| N.Y. App. Div. | Feb 18, 1986

—In an action to recover damages for personal injuries, etc., the plaintiffs appeal from a judgment of the Supreme Court, Queens County (Lonschein, J.), entered July 31, 1984, which denied their motion to set aside a jury verdict finding the plaintiff Donna Fink 50% at fault in the happening of the accident and the defendant 50% at fault, and granted the defendant’s motion to dismiss the complaint for failure to prove a prima facie case.

Judgment affirmed, with costs.

The plaintiff Donna Fink lost her balance and fell as she and a fellow teacher carried a carton through the only aisle of the supply room at the school where they both taught. The plaintiff testified that she lost her balance by kicking a small box, about six inches long and weighing about two ounces. At the time of the incident there were about 10 teachers and a supply room aide in the supply room. The only evidence concerning the length of time the box had been on the floor is that it had not been there when the plaintiff had entered the supply room 15 minutes prior to the incident in which she was injured.

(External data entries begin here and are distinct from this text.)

DFT results

C24H24N2O2 (P-1) | r²SCAN+rVV10 | theoretical smallest valence-to-conduction band separation at the same k-point: 3.59 eV
Al2Si2O5(OH)4 (Cc) | DFT-HSE06 | theoretical smallest valence-to-conduction band separation at the same k-point: 7.23 eV | theoretical electronic band gap E_g with SOC included: 7.13 eV
NaCeSiS4 (P2_1/m) | DFT-HSE06 | theoretical smallest valence-to-conduction band separation at the same k-point: 3.54 eV
inverse spinel magnesium ferrite (P4_122) | DFT-HSE06 | theoretical smallest valence-to-conduction band separation at the same k-point: 3.58 eV
HoIrF7 (P2_1) | DFT-HSE06 (remark: 4f levels left out) | theoretical smallest valence-to-conduction band separation at the same k-point: 2.19 eV
CsB3O3F2(OH)2 (P21/c) | DFT-r2SCAN | theoretical smallest valence-to-conduction band separation at the same k-point: 6.84 eV
AgBSe2 (Cm) | DFT-HSE06 | theoretical smallest valence-to-conduction band separation at the same k-point: 1.87 eV | theoretical electronic band gap E_g with SOC included: 1.87 eV
TlBi5S8 (Cm) | r²SCAN+rVV10 | theoretical smallest valence-to-conduction band separation at the same k-point: 1.35 eV | theoretical electronic band gap E_g with SOC included: 0.77 eV
LiMnRuO6 (C2) | DFT-HSE06 | theoretical smallest valence-to-conduction band separation at the same k-point: 1.58 eV
YNbO4 (C2/m) | DFT-HSE06 | theoretical smallest valence-to-conduction band separation at the same k-point: 5.44 eV | theoretical electronic band gap E_g with SOC included: 4.87 eV [expt.: YNbO4 (C2/c): optical gap 4.4 eV (at an unstated temperature, from Tauc plots of transmittance, on a single crystal), optical gap 4.3 eV (luminescence excitation spectrum)]
BaPd2F6 (I4/mmm) | DFT-HSE06 | theoretical smallest valence-to-conduction band separation at the same k-point: 2.61 eV
magnesium hafnate (Cmcm) | DFT-HSE06 | theoretical smallest valence-to-conduction band separation at the same k-point: 4.59 eV | theoretical electronic band gap E_g with SOC included: 4.58 eV | theoretical E_g^dir (with SOC): 4.58 eV
NaCdF3 (R3c) | DFT-HSE06 | theoretical smallest valence-to-conduction band separation at the same k-point: 5.59 eV | theoretical electronic band gap E_g with SOC included: 5.57 eV
SrBi2O4 (I4_1) | DFT-HSE06 | theoretical smallest valence-to-conduction band separation at the same k-point: 3.53 eV | theoretical electronic band gap E_g with SOC included: 3.32 eV | theoretical E_g^dir (with SOC): 3.35 eV
TlBiMn2Cl8 (P-1) | r²SCAN+U+rVV10 | theoretical smallest valence-to-conduction band separation at the same k-point: 3.40 eV | theoretical electronic band gap E_g with SOC included: 2.47 eV
ZnNpF6·3H2O (C2/c) | DFT-HSE06 | theoretical smallest valence-to-conduction band separation at the same k-point: 3.90 eV
Fr2NaTlF6 (Fm-3m) | DFT-r2SCAN | theoretical smallest valence-to-conduction band separation at the same k-point: 4.27 eV | theoretical electronic band gap E_g with SOC included: 3.89 eV | theoretical E_g^dir (with SOC): 3.89 eV
Zn2InTeO6 (C2/c) | DFT-HSE06 | theoretical smallest valence-to-conduction band separation at the same k-point: 1.19 eV
RbTl2ZnCl5 (I4/mcm) | DFT-HSE06 | theoretical smallest valence-to-conduction band separation at the same k-point: 4.12 eV | theoretical electronic band gap E_g with SOC included: 3.86 eV | theoretical E_g^dir (with SOC): 3.86 eV
C16H12N2S (P-1) | r²SCAN+rVV10 | theoretical smallest valence-to-conduction band separation at the same k-point: 3.07 eV
Li2Al(CO3)(PO4) (P2_1/m) | DFT-HSE06 | theoretical smallest valence-to-conduction band separation at the same k-point: 7.79 eV | theoretical electronic band gap E_g with SOC included: 7.74 eV
Cs2PtI4Br2 (I4/mmm) | DFT-HSE06 | theoretical smallest valence-to-conduction band separation at the same k-point: 1.19 eV | theoretical electronic band gap E_g with SOC included: 1.01 eV | theoretical E_g^dir (with SOC): 1.24 eV
Li3CuB3O7 (P-1) | DFT-HSE06 | theoretical smallest valence-to-conduction band separation at the same k-point: 4.54 eV
SrCaTi2O6 (Pmc21) | DFT-HSE06 | theoretical smallest valence-to-conduction band separation at the same k-point: 3.93 eV | theoretical electronic band gap E_g with SOC included: 3.87 eV
C10H16Cl2N4 (C2/c) | DFT-HSE06 | theoretical smallest valence-to-conduction band separation at the same k-point: 5.66 eV | theoretical electronic band gap E_g with SOC included: 5.63 eV
C24H24I2S2Si2 (P-1) | r²SCAN+rVV10 | theoretical smallest valence-to-conduction band separation at the same k-point: 1.44 eV | theoretical electronic band gap E_g with SOC included: 1.26 eV
C4H4N8 (P2_1/c) | DFT-HSE06 | theoretical smallest valence-to-conduction band separation at the same k-point: 4.13 eV | theoretical electronic band gap E_g with SOC included: 3.96 eV
C9H13N3OSSn (P2_1) | DFT-HSE06 | theoretical smallest valence-to-conduction band separation at the same k-point: 3.06 eV | theoretical electronic band gap E_g with SOC included: 3.03 eV | theoretical E_g^dir (with SOC): 3.06 eV
Mg2CoNpO6 (R3) | DFT-HSE06 | theoretical smallest valence-to-conduction band separation at the same k-point: 3.29 eV
RbBe2MoF8 (R-3) | DFT-HSE06 | theoretical smallest valence-to-conduction band separation at the same k-point: 5.36 eV
BaZn2(PO4)2 (P2_1/c) | DFT-HSE06 | theoretical smallest valence-to-conduction band separation at the same k-point: 6.12 eV | theoretical electronic band gap E_g with SOC included: 6.12 eV
SrMn3(BO3)4 (C2) | DFT-HSE06 | theoretical smallest valence-to-conduction band separation at the same k-point: 1.30 eV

After the plaintiffs rested, the defendant moved to dismiss for failure to prove a prima facie case, specifically, the element of notice, actual or constructive. Trial Term reserved *705decision but granted the defendant’s motion after the jury returned a verdict.

The plaintiffs argue that notice is not an element of a prima facie case where the defendant creates the condition which is responsible for the injury. Since the only persons in the supply room when the box appeared in the aisle were the defendant’s employees, the plaintiffs contend that the creating of the condition is to be imputed to the defendant. This rule, however, is limited to situations where the defendant has created the condition by some affirmative act (see, Cook v Rezende, 32 NY2d 596). The plaintiffs failed to show that the defendant created the condition, therefore they had to establish actual or constructive notice as an element of their prima facie case (see, Madrid v City of New York, 42 NY2d 1039). The plaintiffs failed to present probative evidence as to the defendant’s actual or constructive notice of the allegedly dangerous condition; therefore the dismissal of the complaint was proper (see, Torregrossa v Bohack Corp., 81 AD2d 884). Bracken, J. P., Lawrence, Eiber and Hooper, JJ., concur.